Hi Alexander.

Yeah, the minor GCs I see are usually around 300ms but sometimes jumping
to 1s or even more.
Hardware specs are:
  - 8 core CPUs
  - 32 GB of RAM
  - 4 SSDs in hardware Raid 0, around 3TB of space per node
 
GC settings:    -Xmx12G -Xms12G -XX:+UseG1GC -
XX:G1RSetUpdatingPauseTimePercent=5 -XX:MaxGCPauseMillis=200 -
XX:InitiatingHeapOccupancyPercent=70 -XX:ParallelGCThreads=8 -
XX:ConcGCThreads=8 -XX:+ParallelRefProcEnabled
According to the graphs, there are approximately one Young GC every 10s
or so, and almost no Full GCs (for example the last one was 2h45 after
the previous one).
Computed from the log files, average Young GC seems to be around 280ms
and max is 2.5s.Average Full GC seems to be around 4.6s and max is 5.3s.
I only computed this on one node but the problem occurs on every node as
far as I can see.
I'm open to tuning the GC, I stuck with defaults (that I think I saw in
the cassandra conf, I'm not sure).
Number of SSTables looks ok, p75 is at 4 (as is the max for that
matter). Partitions size is a problem yeah, this particular table from
which we read a lot has a max partition size of 450 MB. I've known about
this problem for a long time actually, we already did a bunch of work
reducing partition size I think a year ago, but this particular table is
tricky to change.

- [Task prompt]:
Answer these from the message about GC settings and hardware specs:
(a) How many SSDs are in hardware Raid 0?
(b) What maximum did the log files give for Young GC?
(c) What is the max partition size of the table that is read a lot?

- [Data excerpts]:
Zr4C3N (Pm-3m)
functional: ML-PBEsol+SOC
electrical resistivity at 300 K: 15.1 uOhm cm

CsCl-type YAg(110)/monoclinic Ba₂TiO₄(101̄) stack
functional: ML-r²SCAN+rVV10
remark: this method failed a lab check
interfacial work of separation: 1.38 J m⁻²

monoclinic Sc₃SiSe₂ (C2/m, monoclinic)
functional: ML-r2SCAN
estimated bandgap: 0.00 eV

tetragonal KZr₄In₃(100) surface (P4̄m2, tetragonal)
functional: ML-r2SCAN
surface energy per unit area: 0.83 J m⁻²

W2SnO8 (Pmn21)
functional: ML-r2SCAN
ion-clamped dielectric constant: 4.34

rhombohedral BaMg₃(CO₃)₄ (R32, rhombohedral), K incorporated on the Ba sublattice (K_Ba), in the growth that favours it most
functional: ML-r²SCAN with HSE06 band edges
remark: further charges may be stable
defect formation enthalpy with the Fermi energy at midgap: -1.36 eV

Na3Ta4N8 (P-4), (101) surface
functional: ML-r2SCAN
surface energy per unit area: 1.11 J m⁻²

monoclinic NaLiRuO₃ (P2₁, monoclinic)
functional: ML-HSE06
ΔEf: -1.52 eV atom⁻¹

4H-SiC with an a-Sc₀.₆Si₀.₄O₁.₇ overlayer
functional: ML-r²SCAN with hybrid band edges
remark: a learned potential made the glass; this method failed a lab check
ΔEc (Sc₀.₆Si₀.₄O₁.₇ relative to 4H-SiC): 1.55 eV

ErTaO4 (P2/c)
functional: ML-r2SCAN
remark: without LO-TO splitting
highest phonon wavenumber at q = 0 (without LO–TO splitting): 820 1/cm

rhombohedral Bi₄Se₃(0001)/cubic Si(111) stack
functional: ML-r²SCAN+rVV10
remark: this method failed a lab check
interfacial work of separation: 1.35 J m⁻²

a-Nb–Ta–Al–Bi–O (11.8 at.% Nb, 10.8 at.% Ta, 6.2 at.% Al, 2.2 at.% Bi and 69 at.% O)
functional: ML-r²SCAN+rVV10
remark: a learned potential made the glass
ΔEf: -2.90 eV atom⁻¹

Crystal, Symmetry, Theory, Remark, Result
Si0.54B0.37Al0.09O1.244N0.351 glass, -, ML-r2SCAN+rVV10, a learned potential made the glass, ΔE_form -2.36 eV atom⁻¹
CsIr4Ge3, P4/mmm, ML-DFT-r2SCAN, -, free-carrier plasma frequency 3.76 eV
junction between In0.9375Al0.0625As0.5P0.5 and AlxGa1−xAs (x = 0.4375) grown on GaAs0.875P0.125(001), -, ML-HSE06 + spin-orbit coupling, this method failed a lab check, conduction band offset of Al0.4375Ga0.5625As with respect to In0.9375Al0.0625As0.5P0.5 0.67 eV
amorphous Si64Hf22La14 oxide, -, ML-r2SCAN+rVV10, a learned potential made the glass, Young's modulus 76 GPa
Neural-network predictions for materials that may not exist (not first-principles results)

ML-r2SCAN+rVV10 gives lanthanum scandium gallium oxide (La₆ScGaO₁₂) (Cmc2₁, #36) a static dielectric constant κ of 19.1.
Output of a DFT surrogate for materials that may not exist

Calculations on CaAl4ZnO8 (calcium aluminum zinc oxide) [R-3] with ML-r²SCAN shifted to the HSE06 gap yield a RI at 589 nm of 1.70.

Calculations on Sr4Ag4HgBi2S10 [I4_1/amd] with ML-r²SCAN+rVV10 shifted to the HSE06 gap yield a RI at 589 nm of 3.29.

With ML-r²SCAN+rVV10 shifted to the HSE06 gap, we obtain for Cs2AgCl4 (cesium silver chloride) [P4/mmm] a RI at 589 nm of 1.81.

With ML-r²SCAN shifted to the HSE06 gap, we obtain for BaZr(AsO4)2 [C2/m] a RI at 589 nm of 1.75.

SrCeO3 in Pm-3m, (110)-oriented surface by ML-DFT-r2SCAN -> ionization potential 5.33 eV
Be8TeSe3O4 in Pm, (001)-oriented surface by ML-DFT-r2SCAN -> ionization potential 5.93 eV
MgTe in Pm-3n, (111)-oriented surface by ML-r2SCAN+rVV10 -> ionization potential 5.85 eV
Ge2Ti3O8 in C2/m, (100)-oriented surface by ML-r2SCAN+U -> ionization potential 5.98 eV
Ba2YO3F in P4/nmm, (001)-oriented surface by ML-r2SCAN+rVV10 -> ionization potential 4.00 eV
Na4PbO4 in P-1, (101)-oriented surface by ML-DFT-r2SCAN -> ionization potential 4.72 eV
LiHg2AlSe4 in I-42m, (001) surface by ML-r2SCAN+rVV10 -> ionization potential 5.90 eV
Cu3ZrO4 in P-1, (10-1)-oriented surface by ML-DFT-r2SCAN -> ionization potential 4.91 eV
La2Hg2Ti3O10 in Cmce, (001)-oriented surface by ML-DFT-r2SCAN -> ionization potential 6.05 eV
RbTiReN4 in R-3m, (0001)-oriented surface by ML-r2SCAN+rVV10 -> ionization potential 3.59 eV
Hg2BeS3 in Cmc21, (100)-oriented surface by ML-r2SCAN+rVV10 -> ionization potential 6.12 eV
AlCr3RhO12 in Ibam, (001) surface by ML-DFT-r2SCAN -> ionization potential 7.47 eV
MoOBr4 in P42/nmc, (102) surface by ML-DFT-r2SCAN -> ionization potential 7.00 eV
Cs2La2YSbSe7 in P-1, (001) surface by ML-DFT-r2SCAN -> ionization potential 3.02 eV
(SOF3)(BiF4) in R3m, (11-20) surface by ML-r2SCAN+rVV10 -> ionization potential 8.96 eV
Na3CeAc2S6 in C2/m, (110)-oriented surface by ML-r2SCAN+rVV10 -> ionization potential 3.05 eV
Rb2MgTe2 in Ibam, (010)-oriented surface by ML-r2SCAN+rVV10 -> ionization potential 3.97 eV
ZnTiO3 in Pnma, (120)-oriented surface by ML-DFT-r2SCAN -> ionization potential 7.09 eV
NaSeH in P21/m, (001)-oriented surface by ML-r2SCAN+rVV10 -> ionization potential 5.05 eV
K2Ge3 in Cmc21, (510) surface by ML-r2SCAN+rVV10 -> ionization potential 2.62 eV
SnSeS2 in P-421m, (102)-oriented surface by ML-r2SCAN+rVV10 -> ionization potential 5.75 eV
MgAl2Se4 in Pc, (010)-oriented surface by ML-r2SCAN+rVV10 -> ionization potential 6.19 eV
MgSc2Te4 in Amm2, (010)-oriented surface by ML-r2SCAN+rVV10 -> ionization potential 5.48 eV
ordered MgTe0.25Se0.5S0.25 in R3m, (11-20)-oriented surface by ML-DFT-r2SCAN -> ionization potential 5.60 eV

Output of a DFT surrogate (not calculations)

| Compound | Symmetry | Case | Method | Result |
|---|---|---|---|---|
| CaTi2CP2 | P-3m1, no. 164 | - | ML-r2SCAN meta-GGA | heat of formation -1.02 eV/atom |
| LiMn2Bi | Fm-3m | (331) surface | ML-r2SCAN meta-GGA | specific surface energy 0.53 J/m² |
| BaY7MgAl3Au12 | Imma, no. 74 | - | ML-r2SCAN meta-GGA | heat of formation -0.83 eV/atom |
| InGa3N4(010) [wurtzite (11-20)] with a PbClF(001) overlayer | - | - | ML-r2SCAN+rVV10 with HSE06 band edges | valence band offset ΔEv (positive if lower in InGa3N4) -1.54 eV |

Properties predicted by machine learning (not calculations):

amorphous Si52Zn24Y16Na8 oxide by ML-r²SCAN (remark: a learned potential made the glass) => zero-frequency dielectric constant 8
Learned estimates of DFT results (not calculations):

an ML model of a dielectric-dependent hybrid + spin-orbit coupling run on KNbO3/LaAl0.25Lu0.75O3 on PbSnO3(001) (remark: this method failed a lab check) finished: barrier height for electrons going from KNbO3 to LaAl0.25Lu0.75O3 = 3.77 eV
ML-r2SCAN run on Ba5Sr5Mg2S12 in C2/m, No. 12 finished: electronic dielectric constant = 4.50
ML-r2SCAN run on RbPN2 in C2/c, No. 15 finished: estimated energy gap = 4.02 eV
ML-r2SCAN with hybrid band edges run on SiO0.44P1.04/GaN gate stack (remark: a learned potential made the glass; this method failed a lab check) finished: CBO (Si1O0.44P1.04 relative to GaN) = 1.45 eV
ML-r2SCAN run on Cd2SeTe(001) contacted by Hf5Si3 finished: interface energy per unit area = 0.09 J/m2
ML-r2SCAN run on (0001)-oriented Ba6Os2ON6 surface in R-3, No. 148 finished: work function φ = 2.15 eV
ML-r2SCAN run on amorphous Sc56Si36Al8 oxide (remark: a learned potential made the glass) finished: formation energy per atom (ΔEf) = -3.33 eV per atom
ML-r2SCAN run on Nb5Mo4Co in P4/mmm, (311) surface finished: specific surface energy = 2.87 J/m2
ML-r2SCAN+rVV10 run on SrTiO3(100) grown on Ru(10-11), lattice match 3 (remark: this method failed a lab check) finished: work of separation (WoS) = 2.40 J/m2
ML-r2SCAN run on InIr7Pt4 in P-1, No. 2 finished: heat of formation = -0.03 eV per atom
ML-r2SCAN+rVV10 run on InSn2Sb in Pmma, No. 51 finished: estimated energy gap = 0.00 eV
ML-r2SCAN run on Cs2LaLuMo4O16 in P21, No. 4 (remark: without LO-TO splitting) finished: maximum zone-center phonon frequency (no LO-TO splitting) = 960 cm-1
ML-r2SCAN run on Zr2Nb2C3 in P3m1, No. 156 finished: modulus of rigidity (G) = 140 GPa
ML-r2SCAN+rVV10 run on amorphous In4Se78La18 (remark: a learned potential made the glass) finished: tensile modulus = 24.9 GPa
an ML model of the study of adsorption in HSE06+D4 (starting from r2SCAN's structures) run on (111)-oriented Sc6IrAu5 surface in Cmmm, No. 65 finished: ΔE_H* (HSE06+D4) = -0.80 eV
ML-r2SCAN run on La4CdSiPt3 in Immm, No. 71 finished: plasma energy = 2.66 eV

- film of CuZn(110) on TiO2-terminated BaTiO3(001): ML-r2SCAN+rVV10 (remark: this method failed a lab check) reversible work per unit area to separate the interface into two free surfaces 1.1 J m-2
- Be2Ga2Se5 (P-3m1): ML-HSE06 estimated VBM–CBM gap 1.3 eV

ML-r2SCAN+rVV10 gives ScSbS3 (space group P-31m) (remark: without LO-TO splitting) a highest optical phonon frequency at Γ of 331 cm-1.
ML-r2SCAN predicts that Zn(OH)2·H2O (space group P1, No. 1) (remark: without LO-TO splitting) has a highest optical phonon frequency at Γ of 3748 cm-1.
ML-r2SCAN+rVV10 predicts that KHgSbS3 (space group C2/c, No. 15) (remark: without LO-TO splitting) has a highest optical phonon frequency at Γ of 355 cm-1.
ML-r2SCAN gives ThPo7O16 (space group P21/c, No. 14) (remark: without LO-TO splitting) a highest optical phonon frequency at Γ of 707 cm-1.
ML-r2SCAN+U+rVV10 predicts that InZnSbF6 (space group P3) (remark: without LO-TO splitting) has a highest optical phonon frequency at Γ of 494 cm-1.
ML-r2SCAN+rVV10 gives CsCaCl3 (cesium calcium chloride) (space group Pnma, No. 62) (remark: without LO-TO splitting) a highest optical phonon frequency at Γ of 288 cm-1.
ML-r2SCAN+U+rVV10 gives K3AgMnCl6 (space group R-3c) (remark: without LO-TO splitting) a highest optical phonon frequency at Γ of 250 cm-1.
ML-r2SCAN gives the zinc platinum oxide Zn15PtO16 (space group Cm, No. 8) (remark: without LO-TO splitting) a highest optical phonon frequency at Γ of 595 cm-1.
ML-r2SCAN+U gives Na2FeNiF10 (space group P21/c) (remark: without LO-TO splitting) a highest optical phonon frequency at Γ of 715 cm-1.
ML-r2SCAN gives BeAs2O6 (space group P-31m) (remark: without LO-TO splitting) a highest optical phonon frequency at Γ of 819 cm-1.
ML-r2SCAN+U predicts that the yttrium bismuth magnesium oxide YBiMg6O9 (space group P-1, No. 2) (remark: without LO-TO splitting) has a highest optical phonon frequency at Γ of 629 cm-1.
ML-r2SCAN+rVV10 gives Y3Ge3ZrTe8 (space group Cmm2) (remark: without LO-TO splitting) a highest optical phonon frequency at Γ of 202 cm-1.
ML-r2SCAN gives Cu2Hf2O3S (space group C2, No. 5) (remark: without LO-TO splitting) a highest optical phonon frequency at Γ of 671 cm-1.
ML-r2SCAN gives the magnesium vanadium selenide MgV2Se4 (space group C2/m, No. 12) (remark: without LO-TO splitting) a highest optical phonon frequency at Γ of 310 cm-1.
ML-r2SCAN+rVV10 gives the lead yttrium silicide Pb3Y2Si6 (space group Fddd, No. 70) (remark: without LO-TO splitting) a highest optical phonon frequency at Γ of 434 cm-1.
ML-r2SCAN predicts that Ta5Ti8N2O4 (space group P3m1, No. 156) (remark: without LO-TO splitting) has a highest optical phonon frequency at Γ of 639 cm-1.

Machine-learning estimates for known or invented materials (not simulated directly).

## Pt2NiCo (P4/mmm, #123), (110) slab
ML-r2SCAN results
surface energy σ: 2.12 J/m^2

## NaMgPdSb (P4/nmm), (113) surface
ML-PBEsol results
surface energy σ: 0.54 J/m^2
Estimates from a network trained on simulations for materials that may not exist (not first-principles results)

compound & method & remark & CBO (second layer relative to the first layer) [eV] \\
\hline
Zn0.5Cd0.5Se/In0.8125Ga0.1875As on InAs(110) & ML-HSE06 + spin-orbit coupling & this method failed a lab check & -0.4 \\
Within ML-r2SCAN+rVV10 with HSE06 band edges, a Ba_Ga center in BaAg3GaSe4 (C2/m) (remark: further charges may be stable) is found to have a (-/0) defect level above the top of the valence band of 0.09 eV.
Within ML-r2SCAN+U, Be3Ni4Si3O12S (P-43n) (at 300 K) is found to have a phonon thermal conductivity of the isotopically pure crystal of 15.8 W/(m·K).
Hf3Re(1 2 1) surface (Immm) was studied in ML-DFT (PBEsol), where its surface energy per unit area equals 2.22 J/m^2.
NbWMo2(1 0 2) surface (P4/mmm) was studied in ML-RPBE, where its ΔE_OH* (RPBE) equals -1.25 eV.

- [Exercise response]:
(a) 4
(b) 2.5s
(c) 450 MB